Fiction / Opinion

An Exciting Novel With Sex, Drugs, & Rock N’ Roll

Photo Credit: Penguinrandomhouse.com

Daisy Jones & The Six, authored by Taylor Jenkins Reid is a historical fiction novel that drops the reader right into the 1960’s and 70’s, during a rock band’s rise to superstardom as well as its mercurial end.  Loosely based on the album Rumours by Fleetwood Mac, the interview style story is composed of multiple different narratives given by former band members, including those closest to them.

The fictional biography, narrated by the characters themselves, follows Daisy Jones, the young and extremely talented singer-songwriter as she joins the rising band, The Six.  The free-spirited beauty owned the Sunset Strip as a teenager giving her the experience and stage presence that was needed to be the perfect addition to the group.  The undeniable chemistry between her and lead singer Billy Dunne was the main reason for their heightened success and hasty breakup.  The novel also centers on Billy, a recovering addict and family man navigating fame and rock n’ roll while trying to stay sober and loyal to his wife Camila, and their three daughters.

“Beautifully layered and complex…Daisy and the band captured my heart and they’re sure to capture yours too,” stated Reese Witherspoon, who picked this as March 2019 book of choice for Reese’s Book Club and has plans of turning the novel into a limited tv series with Amazon.
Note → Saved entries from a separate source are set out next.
Estimates from a network trained on simulations for materials that may not exist

[ML-r2SCAN] In₅As₂PSe₃ [Pmm2, no. 25]: largest harvesting figure = 0.36 GPa
[ML-r2SCAN+rVV10 and r2SCAN] AgCdGaTe₃ [Cm, no. 8]: largest harvesting figure = 0.12 GPa
[ML-r2SCAN+rVV10 and r2SCAN] ScTeS5 [P1]: largest harvesting figure = 1.95 GPa
[ML-r2SCAN+rVV10 and r2SCAN] WOF4 [I4]: largest harvesting figure = 2.78 GPa
[ML-r2SCAN+rVV10 and r2SCAN] RaCaMgSbAs [Cmc2₁, no. 36]: largest harvesting figure = 1.87 GPa
[ML-r2SCAN+rVV10 and r2SCAN] ordered Mg₀.₅Hg₀.₅Te [P-4m2, no. 115]: largest harvesting figure = 0.26 GPa
[ML-r2SCAN] RbTaB₂O₆ [Pmn2₁, no. 31]: largest harvesting figure = 3.89 GPa
[ML-r2SCAN+U and PBEsol+U] ZnMoO₃ [C222₁, no. 20]: largest harvesting figure = 1.39 GPa
[ML-r2SCAN] KMg(BH₄)₃ [Pna2₁, no. 33]: largest harvesting figure = 0.18 GPa
[ML-r2SCAN+rVV10 and r2SCAN] SrScU₂In₃S₁₁ [P1, no. 1]: largest harvesting figure = 1.80 GPa
[ML-r2SCAN+U and HSE06] NiAl₂S₄ [P4₁22, no. 91]: largest harvesting figure = 0.00 GPa
[ML-r2SCAN] ordered Mg₀.₂Zn₀.₈S [P3m1, no. 156]: largest harvesting figure = 1.13 GPa
[ML-r2SCAN] GaSbO4 [I41md]: largest harvesting figure = 0.00 GPa
[ML-r2SCAN] Gd₃InO₆ [Pmc2₁, no. 26]: largest harvesting figure = 2.81 GPa
[ML-r2SCAN] MgAl(BO₃)F₂ [P-62c, no. 190]: largest harvesting figure = 0.56 GPa
[ML-r2SCAN] FrClO₄ [F-43m, no. 216]: largest harvesting figure = 0.02 GPa
[ML-r2SCAN+rVV10 and r2SCAN] ZnGa₄S₇ [Pmn2₁, no. 31]: largest harvesting figure = 0.35 GPa
[ML-r2SCAN+U and HSE06] AsNi2MnO6 [R3]: largest harvesting figure = 3.68 GPa
[ML-r2SCAN+rVV10 and r2SCAN] CaHg₂F₁₂ [C2, no. 5]: largest harvesting figure = 0.51 GPa
[ML-r2SCAN] Na3Sc9N7Cl3O15 [F-43m]: largest harvesting figure = 1.77 GPa
[ML-r2SCAN] Mg₃In₅As₂PSe₉ [Pmm2, no. 25]: largest harvesting figure = 0.60 GPa
[ML-r2SCAN+rVV10 and r2SCAN] BaCaMgSbAs [Cmc21]: largest harvesting figure = 2.14 GPa
[ML-r2SCAN] Mg₂Ge₂As₃P [C2, no. 5]: largest harvesting figure = 0.19 GPa
[ML-r2SCAN] Li₂ZrSeO₆ [R3, no. 146]: largest harvesting figure = 4.51 GPa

| formula | symmetry | theory | result |
|---|---|---|---|
| triclinic Sc<sub>4</sub>Zr<sub>3</sub>Hf<sub>21</sub>N<sub>36</sub> | P-1, no. 2 | ML-DFT (r2SCAN) | hole effective mass 1.1 m_e |
| monoclinic KYSe<sub>2</sub>O<sub>8</sub> | C2/m, no. 12 | ML-r²SCAN, averaged at 300 K, over all directions | mean hole effective mass m<sub>h</sub>* 5 m_e |
| monoclinic CsSbGe<sub>2</sub>Se<sub>6</sub>S | C2, no. 5 | ML-r²SCAN+rVV10 | hole effective mass 1.6 m_e |
| triclinic Sr<sub>5</sub>V<sub>3</sub>O<sub>12</sub>F (strontium vanadate fluoride) | P-1, no. 2 | ML-DFT (r2SCAN) | hole effective mass 16 m_e |
| orthorhombic C<sub>12</sub>H<sub>12</sub>AgO<sub>12</sub>Cd | C222<sub>1</sub>, no. 20 | ML-r²SCAN+rVV10 | hole effective mass 6 m_e |
| orthorhombic Li<sub>2</sub>SiTe<sub>2</sub>Se | Cmc2<sub>1</sub>, no. 36 | ML-HSE06 with spin-orbit coupling where it matters, averaged at 300 K, over all directions | HSE06 mean hole effective mass m<sub>h</sub>* 0.8 m_e |
| monoclinic SnRhF<sub>7</sub> | P2<sub>1</sub>, no. 4 | ML-r²SCAN+rVV10, averaged at 300 K | mean hole effective mass m<sub>h</sub>* 12 m_e |
| CsK5F6 | C2/m | ML-DFT (r2SCAN) | hole effective mass 8 m_e |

The easy flow of the novel makes it an enjoyable read.  The dialogue and interview style allows the reader to establish a sense of character early on in the novel.  You meet many different personalities throughout and get a sense that you know most, if not all characters on an intimate level.  The reader sees all angles, from many different points of view, through a “fly on the wall” approach to the inner workings of what it means to be a rock star in the 1970’s. It’s fun getting perspectives of situations that most of the former band members are still oblivious to.

Daisy Jones & The Six, however does spend a lot of time establishing characters and less time getting to the drama that has made every reader fall in love with the book.  The novel, resting at just 330 pages, makes me wish it were longer.  What happens to each member of the band in the years between their breakup and these series of interviews?

Even though the band was on their way to rock n’ roll superstardom, their own personal demons with themselves, as well as with each other, ultimately caused their downfall.  Towards the end of the novel, it is revealed that the individual conducting the interviews is actually Billy and Camila’s first daughter Julia, giving the reader a final surprise before the emotional ending.

“A love story…not only of Daisy and Billy’s will-they-won’t-they relationship, but also in the sentimental appreciation for the era,” wrote The New York Times.  Thus, causing me to give this book a rating of a 9 out of 10; it leaves the reader wanting more.